Fellow neighbours came to her aid and frantically tried to release the beast who remained clasped on to her during the terrifying attack in Newport.


It took five minutes for them to prise the dog off when one of them stabbed it in the gums with a screwdriver.

Prosecutor William Bebb said: “Miss Hicks heard her cat screaming and crying and the sound of growling coming from her back garden.

“She went out and saw the cat being pulled apart by two dogs. The larger dog then jumped up and bit her right forearm and was hanging on to her arm.

“Miss Hicks screamed and thought she was going to die. The dog was latched on to her arm and there was blood spurting everywhere.”

Mr Bebb told the court how her neighbours came to her aid and helped fight off the dogs, a puppy called Storm and an older animal called Molly.

He said: “Tony Bond ran out and used a pole against the dog but it had no effect and its grip was only released when someone else used a screwdriver to stab it in the gums.

“It took five minutes to make Miss Hicks safe.
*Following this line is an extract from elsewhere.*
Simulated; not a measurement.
{"material": "amorphous SiO₂/largely crystalline HfO₂ with an oxide layer of 50% Ga and 50% Sc, at 3.6×10¹⁴ cations/cm²", "family": "thinner and thicker dipole layers between amorphous silica and largely crystalline hafnia", "design": {"dopant": "Sc", "codopant": "Ga", "share": 50, "cations": 4}, "added_cations_1e14_per_cm2": {"Ga": 1.81, "Sc": 1.81}, "method": "Learned potentials made this structure. NEP89 quenched the two films, and PET-MAD relaxed them, and then, with every mass set to 25 u, melted the middle of the stack at 5000 K, held it at 3200 K for 4.5 ps, cooled it to 1400 K in 9 ps and then to 100 K, and relaxed it. r²SCAN at 500 eV (PAW, Γ point, dipole correction) then relaxed it for up to 12 steps, towards 0.12 eV/Å. Atoms tagged 0 stayed where the potentials put them, and those tagged 2 moved as one body. The undoped stacks' and crystalline oxides' values were calculated beforehand in the DFT code, with the same PAW files. A threshold shift is the vacuum step of a blank, which is the same stack with a layer of HfO₂, less this stack's. The blank's layer has as many cations as this one. What HSE06 adds to the blank is taken from a blank with eight. No cell was tested for whether bonds still join the silica to the hafnia.", "check_against_measurements": "At this dose the method failed its check. With La, Al and Y, mean shifts from the blank were 0.165 V off, where predicting no shift gives 0.166, though the three came out in the measured order. From the stack with no layer, which wasn't the check's zero, they were 0.05 V off. The measured values were interpolated or scaled from other doses, and the other elements and quantities are unchecked at this one. No measured shift was compared for Ga. Measured with Sc alone, in other stacks: −0.05 V for a whole film of its oxide, with fixed charge taken out (Adachi et al., ECS Transactions 11(4), 157, 2007).", "limits": "There is no silicon channel, gate metal or fixed charge, and the layer was put at the interface by hand. The potentials have no explicit long-range electrostatics. PET-MAD's energies favour large dipoles more than r²SCAN's do, so it probably exaggerates differences between layers. The slab's free faces can set its gap. The melt's height is fixed by an assumed volume for each oxide, which the added thickness mostly repeats.", "note": "This is one small glass. Its step scatters from glass to glass by 0.6 to 1.2 V, depending on the layer, so only the mean of many is a prediction. A state's shares are as the DFT code divides it among the atoms, and another division would give other shares.", "zero_of_the_shifts": "The blank only adds HfO₂ to HfO₂, which should shift nothing, yet its vacuum step lies 0.21 ± 0.05 V from that of the stack with no layer, for an unknown cause. So the zero of these shifts is unsure by about that much, and those from the blank were mostly more negative than the measured ones. This layer's mean shift is negative from the blank and positive from the stack with no layer, so the calculation doesn't show which way it moves a threshold.", "threshold_shift_of_all_cells_V": {"mean": -0.055, "standard_error": 0.077, "cells": 127, "mean_from_the_stack_with_no_layer": 0.153}, "left_out_of_the_mean_because": "the gap was under 0.2 eV", "r2SCAN": {"vacuum_step_hafnia_less_silica_eV": 0.69, "slab_gap_eV": 0.027, "highest_filled_state_shares": {"Si": 0.0, "O": 0.96, "Hf": 0.04, "Sc": 0.0, "Ga": 0.0}, "lowest_empty_state_shares": {"Si": 0.63, "O": 0.37, "Hf": 0.0, "Sc": 0.0, "Ga": 0.0}, "threshold_shift_V": -1.95, "largest_force_left_eV_per_angstrom": 0.075, "dopants": {"Ga": {"effective_coordination_number": 4.36, "oxygen_bond_angstrom": 1.889, "share_of_its_oxygens_on_Si": 0.33, "share_of_its_oxygens_on_Hf": 0.67}, "Sc": {"effective_coordination_number": 4.71, "oxygen_bond_angstrom": 2.046, "share_of_its_oxygens_on_Si": 0.5, "share_of_its_oxygens_on_Hf": 0.7}}, "Si_O_Si_bridges": 43, "oxygens_on_one_Si": 9, "O_O_bonds": 0}, "structure_from_the_learned_potentials": {"cell_angstrom": [10.5, 10.5, 27.0], "elements": "Si O Si O O O O O O Si O O O O Si Si O Si O Si O O O O Si O Si Si O O Si O O Si Si Si O O O Si O Si O O O Si Si Si Si O O O O O O O O O O O Si Si O O Si O O Si O O O O O O O Hf Hf O O Hf O O O Hf O O Hf O Hf O O Hf O Hf O O Hf Hf O O Hf O O Hf O O O O Hf Hf Hf O O O O O Hf O Hf O O O O O O O O Hf Hf O O O Hf Hf Hf O O O O O O Hf Hf O Sc Ga O O O O Sc Ga O O", "tags": "0001010000110101000111100111100111110110010100100001100100011101111000111121211111212121212121111122121121212222111221222221121112212212122212221111111111", "positions_angstrom": [[9.522, 5.212, 6.262], [1.116, 10.161, 7.472], [8.882, 2.516, 6.255], [0.395, 0.29, 11.871], [2.77, 6.05, 5.43], [9.241, 2.341, 11.658], [8.828, 3.955, 5.478], [6.67, 3.954, 8.828], [2.35, 8.626, 5.547], [1.227, 9.735, 5.883], [7.38, 8.522, 12.742], [0.266, 7.138, 13.148], [7.623, 1.512, 5.988], [4.188, 8.224, 9.978], [9.323, 7.994, 6.202], [3.276, 4.375, 9.032], [2.025, 3.406, 5.167], [4.542, 7.228, 8.713], [2.175, 1.933, 7.218], [1.766, 0.157, 12.75], [7.293, 8.695, 10.1], [1.801, 4.265, 9.753], [0.226, 4.99, 11.808], [5.944, 7.46, 7.894], [6.15, 8.318, 6.514], [2.658, 9.557, 11.864], [7.384, 7.635, 11.4], [0.228, 7.909, 9.127], [0.609, 1.401, 9.514], [8.635, 5.38, 7.63], [1.447, 2.0, 5.76], [8.765, 6.759, 11.471], [6.529, 2.114, 10.702], [7.242, 9.771, 13.762], [9.696, 6.019, 12.591], [0.332, 4.922, 10.198], [1.71, 0.561, 5.04], [4.262, 3.113, 9.401], [2.557, 6.889, 11.555], [3.375, 7.465, 5.998], [9.518, 6.581, 5.419], [7.62, 2.014, 11.973], [7.717, 8.217, 6.094], [3.961, 4.135, 12.336], [3.365, 7.484, 7.623], [2.111, 4.739, 6.143], [10.05, 1.173, 10.852], [8.258, 4.146, 8.605], [6.875, 0.624, 7.154], [3.033, 4.495, 7.439], [9.944, 7.774, 7.708], [1.918, 7.406, 15.068], [8.9, 5.359, 13.798], [5.924, 9.937, 6.606], [8.842, 2.826, 7.853], [8.644, 0.532, 10.352], [4.935, 7.755, 5.543], [0.576, 4.932, 6.642], [10.242, 9.147, 5.513], [0.357, 6.392, 9.569], [8.363, 9.726, 9.471], [5.838, 2.635, 9.339], [5.98, 1.523, 8.146], [9.762, 8.994, 9.781], [2.734, 8.329, 10.795], [9.393, 4.262, 9.775], [6.192, 6.598, 11.271], [1.67, 0.915, 8.37], [10.326, 1.927, 5.883], [8.086, 10.448, 7.999], [4.187, 5.729, 9.403], [1.67, 8.54, 9.571], [6.429, 9.79, 17.08], [5.929, 7.261, 16.066], [1.508, 4.853, 21.956], [1.639, 0.246, 16.238], [8.514, 6.298, 20.426], [8.742, 1.455, 18.233], [8.391, 6.588, 18.201], [10.097, 7.693, 17.87], [1.778, 3.802, 17.537], [1.519, 1.204, 18.177], [6.757, 2.462, 19.95], [10.413, 2.556, 17.722], [1.502, 2.409, 21.893], [4.835, 4.235, 15.032], [3.257, 3.705, 21.532], [3.507, 6.107, 16.437], [6.758, 3.712, 21.536], [4.843, 3.817, 17.898], [5.012, 10.103, 21.952], [3.388, 2.568, 17.895], [10.255, 7.705, 19.935], [4.061, 7.752, 15.355], [8.624, 9.106, 17.911], [1.216, 6.478, 18.17], [8.323, 0.209, 16.709], [3.374, 3.158, 13.907], [6.762, 10.432, 20.139], [8.514, 10.11, 21.95], [5.052, 0.478, 16.029], [3.262, 5.176, 20.14], [4.948, 1.826, 14.362], [6.803, 7.945, 17.862], [10.258, 10.431, 20.129], [7.208, 3.229, 12.939], [3.256, 2.455, 19.944], [1.297, 10.049, 14.212], [5.012, 1.046, 20.43], [10.261, 8.959, 21.518], [1.509, 1.043, 20.418], [10.25, 2.459, 19.938], [2.434, 1.583, 12.995], [3.016, 1.77, 15.973], [10.019, 6.732, 15.994], [8.51, 2.417, 21.902], [5.012, 6.294, 20.429], [4.681, 1.037, 18.007], [3.263, 8.957, 21.522], [6.772, 7.71, 19.944], [3.265, 7.703, 19.94], [3.263, 10.428, 20.132], [5.006, 4.855, 21.96], [0.511, 9.113, 16.678], [4.033, 6.875, 13.583], [1.511, 7.662, 21.888], [3.478, 9.595, 16.05], [1.493, 5.48, 16.432], [6.481, 3.09, 14.733], [8.521, 7.666, 21.901], [6.76, 5.182, 20.147], [8.532, 9.634, 14.825], [8.509, 1.05, 20.424], [1.51, 6.289, 20.422], [5.369, 5.293, 16.778], [5.004, 2.412, 21.906], [6.989, 1.534, 15.905], [5.016, 7.663, 21.899], [8.511, 4.86, 21.957], [10.26, 5.176, 20.136], [5.374, 6.548, 18.378], [6.766, 8.96, 21.528], [10.257, 3.706, 21.528], [1.512, 10.103, 21.943], [0.091, 8.391, 14.776], [8.899, 5.242, 15.625], [7.228, 4.604, 16.0], [10.088, 4.178, 16.52], [5.795, 9.686, 14.498], [1.983, 4.735, 14.407], [4.467, 5.935, 11.837], [2.083, 6.407, 13.455], [10.305, 1.235, 16.177], [7.432, 0.641, 12.848]]}, "structure_after_r2SCAN": {"cell_angstrom": [10.5, 10.5, 27.0], "elements": "Si O Si O O O O O O Si O O O O Si Si O Si O Si O O O O Si O Si Si O O Si O O Si Si Si O O O Si O Si O O O Si Si Si Si O O O O O O O O O O O Si Si O O Si O O Si O O O O O O O Hf Hf O O Hf O O O Hf O O Hf O Hf O O Hf O Hf O O Hf Hf O O Hf O O Hf O O O O Hf Hf Hf O O O O O Hf O Hf O O O O O O O O Hf Hf O O O Hf Hf Hf O O O O O O Hf Hf O Sc Ga O O O O Sc Ga O O", "tags": "0001010000110101000111100111100111110110010100100001100100011101111000111121211111212121212121111122121121212222111221222221121112212212122212221111111111", "positions_angstrom": [[9.522, 5.212, 6.262], [1.116, 10.161, 7.472], [8.882, 2.516, 6.255], [0.511, 0.474, 11.824], [2.77, 6.05, 5.43], [9.294, 2.478, 11.573], [8.828, 3.955, 5.478], [6.67, 3.954, 8.828], [2.35, 8.626, 5.547], [1.227, 9.735, 5.883], [7.424, 8.648, 12.698], [0.364, 7.428, 13.021], [7.623, 1.512, 5.988], [4.241, 8.293, 9.924], [9.323, 7.994, 6.202], [3.276, 4.39, 9.047], [2.025, 3.406, 5.167], [4.542, 7.228, 8.713], [2.175, 1.933, 7.218], [1.956, 0.475, 12.599], [7.314, 8.833, 10.086], [1.804, 4.281, 9.756], [0.257, 5.165, 11.777], [5.944, 7.46, 7.894], [6.15, 8.318, 6.514], [2.789, 9.812, 11.71], [7.456, 7.76, 11.353], [0.276, 7.97, 9.104], [0.683, 1.479, 9.488], [8.635, 5.38, 7.63], [1.447, 2.0, 5.76], [8.876, 6.962, 11.369], [6.546, 2.142, 10.667], [7.338, 9.955, 13.66], [9.804, 6.282, 12.529], [0.359, 5.003, 10.182], [1.71, 0.561, 5.04], [4.251, 3.109, 9.362], [2.597, 7.091, 11.487], [3.375, 7.465, 5.998], [9.518, 6.581, 5.419], [7.665, 2.182, 11.904], [7.717, 8.217, 6.094], [4.068, 4.377, 12.167], [3.365, 7.484, 7.623], [2.111, 4.739, 6.143], [10.103, 1.297, 10.822], [8.258, 4.146, 8.605], [6.875, 0.624, 7.154], [3.033, 4.495, 7.439], [9.944, 7.774, 7.708], [2.116, 7.915, 14.838], [8.973, 5.69, 13.746], [5.924, 9.937, 6.606], [8.842, 2.826, 7.853], [8.747, 0.632, 10.277], [4.935, 7.755, 5.543], [0.576, 4.932, 6.642], [10.242, 9.147, 5.513], [0.497, 6.452, 9.502], [8.42, 9.801, 9.466], [5.828, 2.648, 9.327], [5.98, 1.523, 8.146], [9.815, 9.057, 9.754], [2.795, 8.51, 10.729], [9.429, 4.334, 9.738], [6.321, 6.68, 11.135], [1.67, 0.915, 8.37], [10.326, 1.927, 5.883], [8.086, 10.448, 7.999], [4.189, 5.75, 9.395], [1.711, 8.681, 9.513], [6.657, 10.269, 16.881], [6.16, 7.707, 15.848], [1.729, 5.409, 21.737], [1.845, 0.708, 16.073], [8.734, 6.854, 20.207], [8.936, 1.956, 18.025], [8.608, 7.075, 17.955], [10.306, 8.207, 17.672], [1.96, 4.325, 17.392], [1.74, 1.7, 17.974], [6.977, 3.018, 19.731], [10.612, 3.046, 17.534], [1.722, 2.965, 21.674], [4.99, 4.643, 14.843], [3.478, 4.261, 21.313], [3.704, 6.633, 16.201], [6.979, 4.268, 21.317], [5.005, 4.342, 17.738], [5.232, 10.659, 21.733], [3.562, 3.097, 17.675], [10.476, 8.261, 19.716], [4.322, 8.285, 15.107], [8.829, 9.607, 17.748], [1.454, 7.033, 17.973], [8.599, 0.681, 16.513], [3.514, 3.479, 13.813], [6.982, 10.988, 19.92], [8.735, 10.666, 21.731], [5.288, 0.904, 15.888], [3.482, 5.732, 19.921], [5.145, 2.224, 14.249], [7.022, 8.419, 17.643], [10.478, 10.987, 19.91], [7.306, 3.484, 12.758], [3.477, 3.011, 19.726], [1.521, 10.46, 14.082], [5.232, 1.602, 20.211], [10.482, 9.514, 21.299], [1.73, 1.599, 20.199], [10.471, 3.015, 19.72], [2.645, 1.899, 12.734], [3.067, 2.334, 15.72], [10.248, 7.184, 15.815], [8.73, 2.973, 21.683], [5.232, 6.85, 20.21], [4.873, 1.57, 17.757], [3.483, 9.513, 21.304], [6.992, 8.266, 19.725], [3.486, 8.259, 19.721], [3.484, 10.984, 19.913], [5.226, 5.411, 21.741], [0.652, 9.606, 16.454], [4.23, 7.28, 13.399], [1.731, 8.218, 21.669], [3.663, 10.09, 15.905], [1.706, 5.979, 16.284], [6.669, 3.543, 14.591], [8.742, 8.222, 21.682], [6.981, 5.738, 19.928], [8.655, 9.909, 14.675], [8.73, 1.606, 20.205], [1.731, 6.845, 20.203], [5.516, 5.787, 16.579], [5.225, 2.968, 21.687], [7.246, 1.953, 15.664], [5.237, 8.218, 21.68], [8.731, 5.416, 21.738], [10.481, 5.732, 19.917], [5.567, 7.068, 18.162], [6.987, 9.516, 21.309], [10.477, 4.262, 21.309], [1.733, 10.659, 21.724], [0.268, 8.815, 14.575], [9.04, 5.728, 15.581], [7.373, 5.036, 15.88], [10.258, 4.666, 16.408], [5.856, 9.939, 14.351], [2.159, 5.132, 14.291], [4.569, 6.174, 11.768], [2.231, 6.776, 13.366], [10.495, 1.705, 15.984], [7.512, 0.803, 12.735]]}, "run_times": ["melt and quench of 2 cells with the learned potential PET-MAD, 64 runs (154 atoms): 1,962 to 5,348 s each on 4 vCPUs (AMD EPYC, Intel Xeon).", "r²SCAN relaxation, 128 runs (154 atoms): 89 to 797 s each on 16 vCPUs (AMD EPYC, Intel Xeon).", "HSE06 single point, 4 runs (154 atoms): 390 to 873 s each on 16 vCPUs (AMD EPYC, Intel Xeon)."]}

There was a mass of tissue exposed and she had two big cuts with blood everywhere.

“The cat was in a mess with lacerations everywhere and it was visibly distressed.”

The animals got into the garden through a hole in the fence.

Hearne, who followed proceedings through a British Sign Language interpreter, pleaded guilty to two counts of being in charge of a dog which was dangerously out of control on July 21, 2019.

Newport Crown Court heard that the defendant, aged 38, of Keene Avenue, Rogerstone, had no previous convictions.

Mr Bebb said Miss Hicks told police: “I always thought the dogs were very aggressive. They made holes in the garden fence and would stick their heads through.

“I thought they would attack me if they got through.”

Karl Williams, representing Hearne, said his client was very remorseful about what had happened.

He told the court that the defendant and victim had been neighbours for some time and got on very well.

Mr Williams added: “The stoic response of the complainant is something to be applauded. It is generous.”

Hearne, who has recently had a baby daughter, was told by Judge Richard Twomlow that she would not be going to prison.

He adjourned sentence to February 21 so that more information could be gathered to decide the future of the dogs and to determine if they were to be destroyed.

Both animals are being kept in a police pound.

Hearne was released on bail until next month.